Law firms usually cannot let support staff at any level participate meaningfully in decision making even when the staff people have a much better understanding of the issues. Full participation is not possible in most cases and this denies firms the benefit of what these staff people know.
What other profession describes others at various levels in an organization as NON something. There are no non doctors, non dentists etc. Why are there NONlawyers? The pejorative nature of this classification shows the failure of law firms to understand their nearsightedness.

(10) Anonymous
Bureaucracy Limits Innovation

In our AmLaw 200 firm, implementing a way for librarians to be part of the C-level decision making process has been really difficult. The hierarchical structure that has been in place for decades discourages innovation in our library. The newish librarians have been told not to bother the attorneys, not to go above one’s supervisor’s head, and not to contact the C-Level people. It ends up with a lot of ideas that never get beyond the head librarian, who just doesn’t understand the value of getting a seat at the table.
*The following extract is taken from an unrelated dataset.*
to no case, but wasn't built blind to any. Growth counted, self-limited or not, at any temperature that the paper tried, unless one foreign solid stayed favoured. The figures are rev-vdW-DF2's. Its new cases are too few for a pass. Of 6 processes that grew the metal, it grew it in 3, but all of those are just old cases with one more dose. In 6 that grew an oxide or a nitride, it grew no metal, but nothing else either. For 7 precursors, its temperatures of decomposition were a mean 226 K from the published ones (43% of the absolute temperature; +162 K with its sign), or 123 K (24%; +37 K) if their carbon can become graphite, against 85 K for guessing their median. Many of the published ones are only upper bounds, and one is disputed. On the old cases, which are no test of the changes, it grew the metal in 19 of the 24 that did (RPBE in 4, and rev-vdW-DF2 in 1 if every adsorbate crowds every other), and wrongly in 3 of the 11 that didn't. It was off by 78 K (16%; +58 K) in 18 lowest reported temperatures of growth, against 47 K for guessing, and by 267 K (50%; +255 K) in 8 of decomposition, or 126 K (24%; +37 K) with graphite, against 86 K. Temperatures outside 50 to 650 °C count as those ends, and without graphite 9 of the 15 precursors didn't decompose below 650 °C. Most of the processes that grew the metal burn the ligands of Ru, Rh or Ir, and none confirms the model's growth from a chloride, or of a silicide or an aluminide."], "members": [{"member": "Ta((CH3)3CN)(N(CH3)2)3", "note": "Any metal from the precursor by itself grows at this compound face's rates, though it would soon cover the face, so such growth may be false. The precursor's carbon has no sink in the model's main runs, so any that stays shuts the face, and limits the growth by assumption. A lack of deposition by the precursor alone, or a window's upper end, is therefore no sign that it's stable. In the other limit, if its carbon can also become graphite with no barrier, which may be too easy, the precursor alone first goes on depositing at 300 °C in rev-vdW-DF2. Only bare C atoms and chains become graphite, so any other fragments can jam the face, and delay that by over 100 K. Near or below the simulated amounts of N*, Si* and SiCl*, DFT's layers rebuild the face or react, so their saturation is unsure, and a real face may go on reacting.", "rev-vdW-DF2": 0.0, "r²SCAN+rVV10": 0.0, "optB88-vdW": 0.0, "RPBE": 0.0}, {"member": "Ta(CH3)3Cl2", "note": "With shared crowding, 25 K. The precursor's own deposition leaves 0 K of rev-vdW-DF2's window if its carbon can also become graphite with no barrier. At 400 °C rev-vdW-DF2 favours solid C after Ta(CH3)3Cl2, by 0.75 eV an atom. The model keeps such atoms on top, for another dose to remove, so a real film may be less pure, or that solid. The precursor's carbon has no sink in the model's main runs, so any that stays shuts the face, and limits the growth by assumption. A lack of deposition by the precursor alone, or a window's upper end, is therefore no sign that it's stable. In the other limit, if its carbon can also become graphite with no barrier, which may be too easy, the precursor alone first goes on depositing at 300 °C in rev-vdW-DF2. Only bare C atoms and chains become graphite, so any other fragments can jam the face, and delay that by over 100 K. Whether the film grows up to 400 °C in rev-vdW-DF2 is reversed if a metal atom can join or leave the film with one halogen, as at a kink. Near or below the simulated amounts of C* and SiCl*, DFT's layers rebuild the face or react, so their saturation is unsure, and a real face may go on reacting.", "rev-vdW-DF2": 50.0, "r²SCAN+rVV10": 0.0, "optB88-vdW": 50.0, "RPBE": 0.0}, {"member": "Ta(CH3O)5", "note": "Any metal from the precursor by itself grows at this compound face's rates, though it would soon cover the face, so such growth may be false. The precursor's carbon has no sink in the model's main runs, so any that stays shuts the face, and limits the growth by assumption. A lack of deposition by the precursor alone, or a window's upper end, is therefore no sign that it's stable. In the other limit, if its carbon can also become graphite with no barrier, which may be too easy, the precursor alone still stops up to 650 °C in rev-vdW-DF2. Other residues, or fragments that don't reach bare C, can still shut the face, so that is no sign of stability either. Growth counts as self-limited at 575 to 650 °C in r²SCAN+rVV10, though it's unlimited at a lower temperature. Only thresholds tell the two apart, so it may still rise in step with the dose. Near or below the simulated amounts of C* and O*, DFT's layers rebuild the face or react, so their saturation is unsure, and a real face may go on reacting.", "rev-vdW-DF2": 0.0, "r²SCAN+rVV10": 0.0, "optB88-vdW": 0.0, "RPBE": 0.0}, {"member": "Ta(N(CH3)2)5", "note": "The precursor's carbon has no sink in the model's main runs, so any that stays shuts the face, and limits the growth by assumption. A lack of deposition by the precursor alone, or a window's upper end, is therefore no sign that it's stable. In the other limit, if its carbon can also become graphite with no barrier, which may be too easy, the precursor alone still stops up to 650 °C in rev-vdW-DF2. Other residues, or fragments that don't reach bare C, can still shut the face, so that is no sign of stability either.", "rev-vdW-DF2": 0.0, "r²SCAN+rVV10": 0.0, "optB88-vdW": 0.0, "RPBE": 0.0}, {"member": "TaBr5", "note": "With shared crowding, 0 K. TaBr4 leaves as fast as its vapour pressure in the model allows at 125 °C in rev-vdW-DF2; 125 °C in r²SCAN+rVV10; 175 to 200 °C in optB88-vdW. That rate is an upper bound, and the pressure can be several powers of ten off, so any etching, onset or end of growth there is unsure. In rev-vdW-DF2 at 350 to 400 °C a dose converts or removes nearly all of the main solid in the one layer within reach, so with a deeper reach it might go on.", "rev-vdW-DF2": 75.0, "r²SCAN+rVV10": 0.0, "optB88-vdW": 25.0, "RPBE": 0.0}, {"member": "TaCl5", "note": "With shared crowding, 0 K. In rev-vdW-DF2 at 400 °C a dose converts or removes nearly all of the main solid in the one layer within reach, so with a deeper reach it might go on. Near or below the simulated amounts of SiCl*, DFT's layers rebuild the face or react, so their saturation is unsure, and a real face may go on reacting.", "rev-vdW-DF2": 75.0, "r²SCAN+rVV10": 0.0, "optB88-vdW": 25.0, "RPBE": 0.0}, {"member": "TaCp(CO)4", "note": "The precursor's carbon has no sink in the model's main runs, so any that stays shuts the face, and limits the growth by assumption. A lack of deposition by the precursor alone, or a window's upper end, is therefore no sign that it's stable. In the other limit, if its carbon can also become graphite with no barrier, which may be too easy, the precursor alone still stops up to 650 °C in rev-vdW-DF2. Other residues, or fragments that don't reach bare C, can still shut the face, so that is no sign of stability either. Near or below the simulated amounts of Ta(Cp)*, Si* and SiCl*, DFT's layers rebuild the face or react, so their saturation is unsure, and a real face may go on reacting.", "rev-vdW-DF2": 0.0, "r²SCAN+rVV10": 0.0, "optB88-vdW": 0.0, "RPBE": 0.0}, {"member": "TaF5", "note": "With shared crowding, 75 K. In rev-vdW-DF2 at 225 to 400 °C a dose converts or removes nearly all of the main solid in the one layer within reach, so with a deeper reach it might go on. Near or below the simulated amounts of Cl*, DFT's layers rebuild the face or react, so their saturation is unsure, and a real face may go on reacting.", "rev-vdW-DF2": 275.0, "r²SCAN+rVV10": 250.0, "optB88-vdW": 275.0, "RPBE": 0.0}, {"member": "TaI5", "note": "Any metal from the precursor by itself grows at this compound face's rates, though it would soon cover the face, so such growth may be false. TaI4 leaves as fast as its vapour pressure in the model allows at 150 to 200 °C in rev-vdW-DF2; 125 to 200 °C in r²SCAN+rVV10; 175 to 275 °C in optB88-vdW. That rate is an upper bound, and the pressure can be several powers of ten off, so any etching, onset or end of growth there is unsure. In rev-vdW-DF2 TaI5's dose is over 10,000 times its vapour pressure at 50 °C, so it would probably just condense there. The model doesn't let it, so any growth there may be false. Whether the film grows up to 400 °C in rev-vdW-DF2 is reversed if a metal atom can join or leave the film with one halogen, as at a kink. In rev-vdW-DF2 at 250 to 400 °C a dose converts or removes nearly all of the main solid in the one layer within reach, so with a deeper reach it might go on.", "rev-vdW-DF2": 0.0, "r²SCAN+rVV10": 0.0, "optB88-vdW": 0.0, "RPBE": 50.0}], "agreement": {"margin": 25.0, "all methods but RPBE": {"on_each_member's_sign": {"agree": 1, "disagree": 0, "too_close_to_tell": 8}, "on_each_pair's_order": {"agree": 8, "disagree": 0, "too_close_to_tell": 28}}, "all methods": {"on_each_member's_sign": {"agree": 0, "disagree": 0, "too_close_to_tell": 9}, "on_each_pair's_order": {"agree": 0, "disagree": 4, "too_close_to_tell": 32}}, "r²SCAN+rVV10 against rev-vdW-DF2": {"on_each_member's_sign": {"agree": 1, "disagree": 0, "too_close_to_tell": 8}, "on_each_pair's_order": {"agree": 8, "disagree": 0, "too_close_to_tell": 28}, "mean_difference": -25.0, "mean_absolute_difference_as_percent_of_the_mean_size": 47.4, "mean_absolute_difference_in_changes_between_members_as_percent_of_their_mean_size": 42.6}, "optB88-vdW against rev-vdW-DF2": {"on_each_member's_sign": {"agree": 2, "disagree": 0, "too_close_to_tell": 7}, "on_each_pair's_order": {"agree": 13, "disagree": 0, "too_close_to_tell": 23}, "mean_difference": -11.1, "mean_absolute_difference_as_percent_of_the_mean_size": 21.1, "mean_absolute_difference_in_changes_between_members_as_percent_of_their_mean_size": 23.0}, "RPBE against rev-vdW-DF2": {"on_each_member's_sign": {"agree": 0, "disagree": 0, "too_close_to_tell": 9}, "on_each_pair's_order": {"agree": 0, "disagree": 4, "too_close_to_tell": 32}, "mean_difference": -47.2, "mean_absolute_difference_as_percent_of_the_mean_size": 110.5, "mean_absolute_difference_in_changes_between_members_as_percent_of_their_mean_size": 113.1}}}]}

It leads to our being in a silo while other departments (eg bizdev) are moving forward and are being included in strategic planning.
Our firm is pretty innovation and is working hard to become more so, but the hierarchy does get in the way of getting work done in a collaborative fashion.

(11) Anonymous
Not Calling Out Bad Vendor Practices

CCH is pulling indexes off the print they sell and forcing our hand to electronic.
Lexis is tripling the price of Law360 now that they own it. (We assume to ultimately secure a their place against the single provider-Westlaw option). Perhaps the only affordable or available interface will ultimately be Lexis for Law360– we’ll see.
PLC keeps splintering off subsets of their product and selling at ridiculous prices.
As you know, once in electronic– clearly vendors can charge and sell product ANY WHICH WAY. Pricing for electronic is not publicized and not standardized (unlike print).
For example, even if the firm doesn’t need practice group coverage– they often are required to pay for a ridiculous number of seats. You know the score– the larger law firms are particularly vulnerable.
Is anyone watching? Can we rally the ABA step in– I doubt most lawyers are aware of what is going on in the publishing world — although the librarians are watching it unfold.
Can we do more to expose these trends?
Why aren’t there consumer laws to protect us?

(12) Anonymous
Bad Document Management

Documentation is such a HUGE part of the practice of law yet so many firms still struggle with templates and forms. They start with “Should we even bother to use templates?” when meanwhile hours are being wasted with dupe and revise documents gone corrupt, or the user who *wants* to use styles but builds them piecemeal into each document, individually. Or the firm invests in a really nice template suite but no one uses it. These documents are the bread and butter, the work product, the piece de resistance if you will; yet so many firms (eh hem, decision making attorneys) put next to no effort into knowing how to create, edit and manage them.

(13) Karen Lasnick
C/M#s

Putting a correct matter number in anywhere.

(14) Anonymous
Budget Cuts Without Strategic Reasoning

Random edicts from on high telling librarians to cut. Yes, our stuff is expensive, but look at:
-work flow interruption
-effect on billable hours

(15) Mark
The practice of a law.

Legal advice is largely given differently every time it is requested, even if the request comes from a repeat client. A lawyer may approach a task differently on many different occasions and not necessarily improving efficiency each time. Different lawyers within a same firm will respond to the similar requests for legal advice in different ways.